- Task item
Please return every record exactly as it appears.

[Input — start]

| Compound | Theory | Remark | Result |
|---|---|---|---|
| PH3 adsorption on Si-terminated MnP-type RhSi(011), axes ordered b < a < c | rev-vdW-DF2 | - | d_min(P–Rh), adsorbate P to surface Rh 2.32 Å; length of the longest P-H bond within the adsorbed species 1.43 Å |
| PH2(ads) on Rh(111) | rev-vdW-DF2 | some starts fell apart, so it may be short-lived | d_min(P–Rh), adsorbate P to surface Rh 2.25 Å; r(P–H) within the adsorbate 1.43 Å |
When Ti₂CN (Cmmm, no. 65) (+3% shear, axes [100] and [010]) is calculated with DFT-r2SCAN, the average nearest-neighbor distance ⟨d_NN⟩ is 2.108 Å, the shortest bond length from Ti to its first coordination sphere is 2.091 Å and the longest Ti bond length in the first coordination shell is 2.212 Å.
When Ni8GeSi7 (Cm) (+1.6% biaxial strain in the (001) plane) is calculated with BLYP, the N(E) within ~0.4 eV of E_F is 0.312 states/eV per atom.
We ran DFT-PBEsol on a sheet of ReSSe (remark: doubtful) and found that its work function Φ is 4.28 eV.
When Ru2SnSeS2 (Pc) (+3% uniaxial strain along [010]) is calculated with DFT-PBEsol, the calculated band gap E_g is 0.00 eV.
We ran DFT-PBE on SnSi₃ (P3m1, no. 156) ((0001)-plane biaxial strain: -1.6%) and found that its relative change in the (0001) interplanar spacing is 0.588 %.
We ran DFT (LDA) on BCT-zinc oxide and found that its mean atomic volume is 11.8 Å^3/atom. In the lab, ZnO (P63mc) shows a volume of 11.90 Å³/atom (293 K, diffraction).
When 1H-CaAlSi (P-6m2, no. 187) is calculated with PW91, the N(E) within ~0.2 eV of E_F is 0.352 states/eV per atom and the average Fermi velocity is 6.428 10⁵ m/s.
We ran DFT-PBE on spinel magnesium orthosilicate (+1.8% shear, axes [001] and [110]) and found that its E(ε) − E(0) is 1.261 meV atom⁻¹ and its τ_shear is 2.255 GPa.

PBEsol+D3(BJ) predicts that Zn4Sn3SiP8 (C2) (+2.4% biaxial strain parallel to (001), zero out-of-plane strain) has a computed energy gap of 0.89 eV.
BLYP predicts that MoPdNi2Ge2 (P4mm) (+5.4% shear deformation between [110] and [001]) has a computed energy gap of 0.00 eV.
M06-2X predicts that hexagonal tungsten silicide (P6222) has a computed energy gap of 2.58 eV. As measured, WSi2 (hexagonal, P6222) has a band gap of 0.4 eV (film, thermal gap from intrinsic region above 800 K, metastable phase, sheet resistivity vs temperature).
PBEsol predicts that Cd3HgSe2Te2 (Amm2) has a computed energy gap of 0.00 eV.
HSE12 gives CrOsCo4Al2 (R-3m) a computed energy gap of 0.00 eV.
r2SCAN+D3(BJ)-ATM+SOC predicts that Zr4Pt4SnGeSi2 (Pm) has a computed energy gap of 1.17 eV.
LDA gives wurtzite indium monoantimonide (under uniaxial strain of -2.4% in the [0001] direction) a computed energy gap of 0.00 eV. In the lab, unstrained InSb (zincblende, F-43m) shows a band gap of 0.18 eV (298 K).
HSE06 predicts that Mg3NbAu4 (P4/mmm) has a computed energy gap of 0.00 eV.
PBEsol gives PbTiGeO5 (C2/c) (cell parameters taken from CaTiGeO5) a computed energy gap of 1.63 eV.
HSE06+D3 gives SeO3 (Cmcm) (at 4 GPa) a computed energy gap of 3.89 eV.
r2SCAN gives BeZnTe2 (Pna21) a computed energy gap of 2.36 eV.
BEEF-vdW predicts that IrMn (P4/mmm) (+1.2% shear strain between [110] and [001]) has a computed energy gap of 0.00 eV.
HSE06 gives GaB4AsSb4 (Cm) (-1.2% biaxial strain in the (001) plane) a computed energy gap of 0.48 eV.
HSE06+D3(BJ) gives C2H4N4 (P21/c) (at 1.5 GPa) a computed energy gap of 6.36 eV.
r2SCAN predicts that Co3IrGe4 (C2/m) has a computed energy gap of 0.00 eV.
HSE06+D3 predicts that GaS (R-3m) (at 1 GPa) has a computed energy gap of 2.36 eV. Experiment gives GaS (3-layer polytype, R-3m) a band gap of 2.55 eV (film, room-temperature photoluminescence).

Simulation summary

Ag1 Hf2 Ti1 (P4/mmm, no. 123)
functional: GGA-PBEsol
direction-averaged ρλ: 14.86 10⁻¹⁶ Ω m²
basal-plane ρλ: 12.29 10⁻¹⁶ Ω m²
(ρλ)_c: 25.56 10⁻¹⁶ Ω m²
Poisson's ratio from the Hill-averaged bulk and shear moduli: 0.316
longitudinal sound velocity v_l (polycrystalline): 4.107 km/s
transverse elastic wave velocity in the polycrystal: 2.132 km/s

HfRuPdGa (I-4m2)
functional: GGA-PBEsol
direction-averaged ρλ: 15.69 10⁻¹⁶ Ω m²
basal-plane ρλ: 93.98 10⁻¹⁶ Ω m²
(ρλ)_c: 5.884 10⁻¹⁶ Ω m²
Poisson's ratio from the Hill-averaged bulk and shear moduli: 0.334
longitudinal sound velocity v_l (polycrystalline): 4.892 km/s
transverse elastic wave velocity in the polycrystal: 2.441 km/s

[Input — finish]

- Answer for this exercise
| Compound | Theory | Remark | Result |
|---|---|---|---|
| PH3 adsorption on Si-terminated MnP-type RhSi(011), axes ordered b < a < c | rev-vdW-DF2 | - | d_min(P–Rh), adsorbate P to surface Rh 2.32 Å; length of the longest P-H bond within the adsorbed species 1.43 Å |
| PH2(ads) on Rh(111) | rev-vdW-DF2 | some starts fell apart, so it may be short-lived | d_min(P–Rh), adsorbate P to surface Rh 2.25 Å; r(P–H) within the adsorbate 1.43 Å |
When Ti₂CN (Cmmm, no. 65) (+3% shear, axes [100] and [010]) is calculated with DFT-r2SCAN, the average nearest-neighbor distance ⟨d_NN⟩ is 2.108 Å, the shortest bond length from Ti to its first coordination sphere is 2.091 Å and the longest Ti bond length in the first coordination shell is 2.212 Å.
When Ni8GeSi7 (Cm) (+1.6% biaxial strain in the (001) plane) is calculated with BLYP, the N(E) within ~0.4 eV of E_F is 0.312 states/eV per atom.
We ran DFT-PBEsol on a sheet of ReSSe (remark: doubtful) and found that its work function Φ is 4.28 eV.
When Ru2SnSeS2 (Pc) (+3% uniaxial strain along [010]) is calculated with DFT-PBEsol, the calculated band gap E_g is 0.00 eV.
We ran DFT-PBE on SnSi₃ (P3m1, no. 156) ((0001)-plane biaxial strain: -1.6%) and found that its relative change in the (0001) interplanar spacing is 0.588 %.
We ran DFT (LDA) on BCT-zinc oxide and found that its mean atomic volume is 11.8 Å^3/atom. In the lab, ZnO (P63mc) shows a volume of 11.90 Å³/atom (293 K, diffraction).
When 1H-CaAlSi (P-6m2, no. 187) is calculated with PW91, the N(E) within ~0.2 eV of E_F is 0.352 states/eV per atom and the average Fermi velocity is 6.428 10⁵ m/s.
We ran DFT-PBE on spinel magnesium orthosilicate (+1.8% shear, axes [001] and [110]) and found that its E(ε) − E(0) is 1.261 meV atom⁻¹ and its τ_shear is 2.255 GPa.

PBEsol+D3(BJ) predicts that Zn4Sn3SiP8 (C2) (+2.4% biaxial strain parallel to (001), zero out-of-plane strain) has a computed energy gap of 0.89 eV.
BLYP predicts that MoPdNi2Ge2 (P4mm) (+5.4% shear deformation between [110] and [001]) has a computed energy gap of 0.00 eV.
M06-2X predicts that hexagonal tungsten silicide (P6222) has a computed energy gap of 2.58 eV. As measured, WSi2 (hexagonal, P6222) has a band gap of 0.4 eV (film, thermal gap from intrinsic region above 800 K, metastable phase, sheet resistivity vs temperature).
PBEsol predicts that Cd3HgSe2Te2 (Amm2) has a computed energy gap of 0.00 eV.
HSE12 gives CrOsCo4Al2 (R-3m) a computed energy gap of 0.00 eV.
r2SCAN+D3(BJ)-ATM+SOC predicts that Zr4Pt4SnGeSi2 (Pm) has a computed energy gap of 1.17 eV.
LDA gives wurtzite indium monoantimonide (under uniaxial strain of -2.4% in the [0001] direction) a computed energy gap of 0.00 eV. In the lab, unstrained InSb (zincblende, F-43m) shows a band gap of 0.18 eV (298 K).
HSE06 predicts that Mg3NbAu4 (P4/mmm) has a computed energy gap of 0.00 eV.
PBEsol gives PbTiGeO5 (C2/c) (cell parameters taken from CaTiGeO5) a computed energy gap of 1.63 eV.
HSE06+D3 gives SeO3 (Cmcm) (at 4 GPa) a computed energy gap of 3.89 eV.
r2SCAN gives BeZnTe2 (Pna21) a computed energy gap of 2.36 eV.
BEEF-vdW predicts that IrMn (P4/mmm) (+1.2% shear strain between [110] and [001]) has a computed energy gap of 0.00 eV.
HSE06 gives GaB4AsSb4 (Cm) (-1.2% biaxial strain in the (001) plane) a computed energy gap of 0.48 eV.
HSE06+D3(BJ) gives C2H4N4 (P21/c) (at 1.5 GPa) a computed energy gap of 6.36 eV.
r2SCAN predicts that Co3IrGe4 (C2/m) has a computed energy gap of 0.00 eV.
HSE06+D3 predicts that GaS (R-3m) (at 1 GPa) has a computed energy gap of 2.36 eV. Experiment gives GaS (3-layer polytype, R-3m) a band gap of 2.55 eV (film, room-temperature photoluminescence).

Simulation summary

Ag1 Hf2 Ti1 (P4/mmm, no. 123)
functional: GGA-PBEsol
direction-averaged ρλ: 14.86 10⁻¹⁶ Ω m²
basal-plane ρλ: 12.29 10⁻¹⁶ Ω m²
(ρλ)_c: 25.56 10⁻¹⁶ Ω m²
Poisson's ratio from the Hill-averaged bulk and shear moduli: 0.316
longitudinal sound velocity v_l (polycrystalline): 4.107 km/s
transverse elastic wave velocity in the polycrystal: 2.132 km/s

HfRuPdGa (I-4m2)
functional: GGA-PBEsol
direction-averaged ρλ: 15.69 10⁻¹⁶ Ω m²
basal-plane ρλ: 93.98 10⁻¹⁶ Ω m²
(ρλ)_c: 5.884 10⁻¹⁶ Ω m²
Poisson's ratio from the Hill-averaged bulk and shear moduli: 0.334
longitudinal sound velocity v_l (polycrystalline): 4.892 km/s
transverse elastic wave velocity in the polycrystal: 2.441 km/s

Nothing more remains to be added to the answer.